Adobe is pitching VoCo at media, podcasters, filmmakers, and audio industry professionals, arguing that the ability to nip and tuck speech recordings will make their working lives easier.

"When recording voiceovers, dialogue, and narration, people would often like to change or insert a word or a few words due to either a mistake they made or simply because they would like to change part of the narrative," the company says in a press release.

"[With VoCo] you can simply type in the word or words that you would like to change or insert into the voiceover. The algorithm does the rest and makes it sound like the original speaker said those words."

But even though the software is undoubtedly impressive, not everybody is thrilled by the new ease and sophistication of this digital audio forgery.

After all, these kinds of edits could be used to impersonate basically anybody, which could lead to all kinds of problems – just as rampant Photoshopping makes it harder to trust the digitised images we see on the internet every day.

"It seems that Adobe's programmers were swept along with the excitement of creating something as innovative as a voice manipulator, and ignored the ethical dilemmas brought up by its potential misuse," media and technology researcher Eddy Borges Rey from the University of Stirling in the UK told the BBC.

"Inadvertently, in its quest to create software to manipulate digital media, Adobe has [already] drastically changed the way we engage with evidential material such as photographs."

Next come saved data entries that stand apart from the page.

Relaxed structures: Pm-3m Ca3SnO(100) on P2/c ZnWO4(010)

2 cells of Ca3SnO(100) on 2 of ZnWO4(010), with [001] along [001]; the film is strained by +2.1% and −3.1% in the plane and +0.5% along its normal. The learned potential PET-MAD placed the film on the substrate, for up to three pairs of terminations. DFT then relaxed up to 6 Å on each side of the interface, with the rest of the substrate held and the rest of the film rigid, and the same atoms of each slab alone.

The interface (30 Ca, 74 O, 10 Sn, 16 W and 16 Zn atoms), relaxed in r2SCAN+rVV10:
146
Lattice="0.0412 4.9081 0 -9.322 0 0 0 0 60.48" pbc="T T F"
O -5.84 2.785 6.673
O -1.179 2.785 6.673
O -8.092 4.588 6.674
O -3.431 4.588 6.674
Zn -4.657 1.235 7.209
Zn 0.004 1.235 7.209
W -6.967 3.686 7.719
W -2.306 3.686 7.719
O -5.961 0.275 8.246
O -1.3 0.275 8.246
O -8.009 2.187 8.246
O -3.348 2.187 8.246
O -5.956 2.75 9.425
O -1.295 2.75 9.425
O -7.971 4.616 9.422
O -3.31 4.616 9.422
W -6.982 1.228 9.894
W -2.321 1.228 9.894
Zn -4.631 3.682 10.639
Zn 0.03 3.682 10.639
O -5.792 0.475 10.992
O -1.131 0.475 10.992
O -8.176 1.979 10.991
O -3.515 1.979 10.991
O -5.77 2.93 12.368
O -1.109 2.93 12.368
O -8.151 4.432 12.368
O -3.49 4.432 12.368
Zn -4.651 1.227 12.687
Zn 0.01 1.227 12.687
W -6.961 3.681 13.479
W -2.3 3.681 13.479
O -5.975 0.316 13.919
O -1.314 0.316 13.919
O -7.988 2.138 13.919
O -3.327 2.138 13.919
O -5.954 2.77 15.118
O -1.293 2.77 15.118
O -7.967 4.592 15.118
O -3.306 4.592 15.118
W -6.981 1.227 15.558
W -2.32 1.227 15.558
Zn -4.63 3.681 16.35
Zn 0.031 3.681 16.35
O -5.791 0.476 16.669
O -1.13 0.476 16.669
O -8.171 1.978 16.669
O -3.51 1.978 16.669
O -5.77 2.93 18.057
O -1.109 2.93 18.057
O -8.151 4.432 18.057
O -3.49 4.432 18.057
Zn -4.651 1.227 18.376
Zn 0.01 1.227 18.376
W -6.961 3.681 19.168
W -2.3 3.681 19.168
O -5.975 0.316 19.608
O -1.314 0.316 19.608
O -7.988 2.138 19.608
O -3.327 2.138 19.608
O -5.954 2.77 20.807
O -1.293 2.77 20.807
O -7.967 4.592 20.807
O -3.306 4.592 20.807
W -6.981 1.227 21.247
W -2.32 1.227 21.247
Zn -4.63 3.681 22.039
Zn 0.031 3.681 22.039
O -5.791 0.476 22.358
O -1.13 0.476 22.358
O -8.171 1.978 22.358
O -3.51 1.978 22.358
O -5.762 2.88 23.735
O -8.161 4.395 23.747
O -1.101 2.964 23.785
O -3.452 4.5 23.77
Zn -0.011 1.218 24.025
Zn -4.635 1.234 24.063
W -7.022 3.551 24.823
W -2.249 3.78 24.882
O -5.95 0.165 25.308
O -7.98 2.02 25.281
O -1.285 0.406 25.383
O -3.333 2.29 25.373
O -5.921 2.575 26.45
O -7.938 4.423 26.533
O -3.297 4.759 26.525
O -1.214 2.849 26.583
W -6.843 1.015 26.94
W -2.324 1.377 26.997
Zn -4.633 3.639 27.332
Zn -9.085 3.502 27.827
O -8.033 1.776 28.048
O -5.749 0.207 28.084
O -3.416 2.333 28.148
O -1.371 0.583 28.3
O -0.103 3.517 29.75
Ca -2.297 3.715 29.726
Ca -9.077 1.082 29.922
Sn -2.469 1.118 32.075
Ca -9.212 3.531 32.122
Ca -4.979 3.513 32.156
Sn -7.095 1.07 32.418
Ca -2.43 3.535 34.462
Ca -4.758 1.075 34.587
Ca -0.151 1.079 34.589
O -4.753 3.53 34.573
O -0.113 3.534 34.597
Ca -7.097 3.53 34.668
Sn -7.115 1.077 36.991
Sn -2.454 1.077 36.991
Ca -4.763 3.531 36.991
Ca -0.102 3.531 36.991
Ca -4.784 1.077 39.407
Ca -0.123 1.077 39.407
Ca -7.094 3.531 39.407
O -4.763 3.531 39.407
Ca -2.433 3.531 39.407
O -0.102 3.531 39.407
Sn -7.115 1.077 41.824
Sn -2.454 1.077 41.824
Ca -4.763 3.531 41.824
Ca -0.102 3.531 41.824
Ca -4.784 1.077 44.241
Ca -0.123 1.077 44.241
Ca -7.094 3.531 44.241
O -4.763 3.531 44.241
Ca -2.433 3.531 44.241
O -0.102 3.531 44.241
Sn -7.115 1.077 46.658
Sn -2.454 1.077 46.658
Ca -4.763 3.531 46.658
Ca -0.102 3.531 46.658
Ca -4.804 1.081 49.048
O -4.786 3.532 49.028
Ca -2.438 3.532 48.961
Ca -0.103 1.076 49.074
O -0.088 3.527 49.096
Ca -7.092 3.535 49.183
Sn -2.433 1.073 51.277
Ca -4.495 3.535 51.485
Ca -0.361 3.519 51.502
Sn -7.128 1.091 51.66
Ca -4.353 1.074 53.728
O -4.82 3.538 53.756
Ca -6.916 3.553 53.751

The strained slab of Pm-3m Ca3SnO(100) alone (30 Ca, 10 O and 10 Sn atoms), relaxed in r2SCAN+rVV10:
50
Lattice="0.0412 4.9081 0 -9.322 0 0 0 0 38.4" pbc="T T F"
Ca -9.012 1.114 7.333
O -0.152 3.444 7.279
Ca -2.243 3.525 7.356
Sn -2.472 1.065 9.4
Ca -9.134 3.536 9.538
Ca -5.013 3.509 9.531
Sn -7.073 1.066 9.755
Ca -2.424 3.519 11.833
O -4.745 3.516 11.947
Ca -4.771 1.063 11.957
Ca -0.121 1.069 11.968
O -0.109 3.523 11.99
Ca -7.086 3.52 12.056
Sn -7.107 1.066 14.364
Sn -2.446 1.066 14.364
Ca -4.756 3.52 14.364
Ca -0.095 3.52 14.364
Ca -4.776 1.066 16.781
Ca -0.115 1.066 16.781
Ca -7.086 3.52 16.781
O -4.756 3.52 16.781
Ca -2.425 3.52 16.781
O -0.095 3.52 16.781
Sn -7.107 1.066 19.198
Sn -2.446 1.066 19.198
Ca -4.756 3.52 19.198
Ca -0.095 3.52 19.198
Ca -4.776 1.066 21.614
Ca -0.115 1.066 21.614
Ca -7.086 3.52 21.614
O -4.756 3.52 21.614
Ca -2.425 3.52 21.614
O -0.095 3.52 21.614
Sn -7.107 1.066 24.031
Sn -2.446 1.066 24.031
Ca -4.756 3.52 24.031
Ca -0.095 3.52 24.031
Ca -2.43 3.521 26.334
Ca -4.796 1.07 26.422
Ca -0.096 1.065 26.447
O -4.778 3.521 26.401
O -0.081 3.516 26.469
Ca -7.084 3.524 26.556
Sn -2.425 1.062 28.651
Ca -4.488 3.524 28.858
Ca -0.353 3.508 28.876
Sn -7.12 1.079 29.034
Ca -4.345 1.063 31.102
Ca -6.908 3.542 31.125
O -4.812 3.527 31.129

Adobe says it is aware of the potential for misuse with Project VoCo, so is already working on technologies that will make it possible to detect if a recording has been tampered with – such as embedding hidden audio watermarks, which could potentially trigger voice security features used in systems like digital banking.

But while machines might be able to detect the mimics, that doesn't mean we will be too – so in the future, we might need to get used to not trusting our ears so much when we hear recordings of politicians, public figures, or even loved ones.

And until VoCo gets released – Adobe hasn't confirmed a timeframe as yet – we also won't know whether humans are the only things it can fool.

"Biometric companies say their products would not be tricked by this, because the things they are looking for are not the same things that humans look for when identifying people," researcher Steven Murdoch from University College London told the BBC.

"But the only way to find out is to test them, and it will be some time before we know the answer."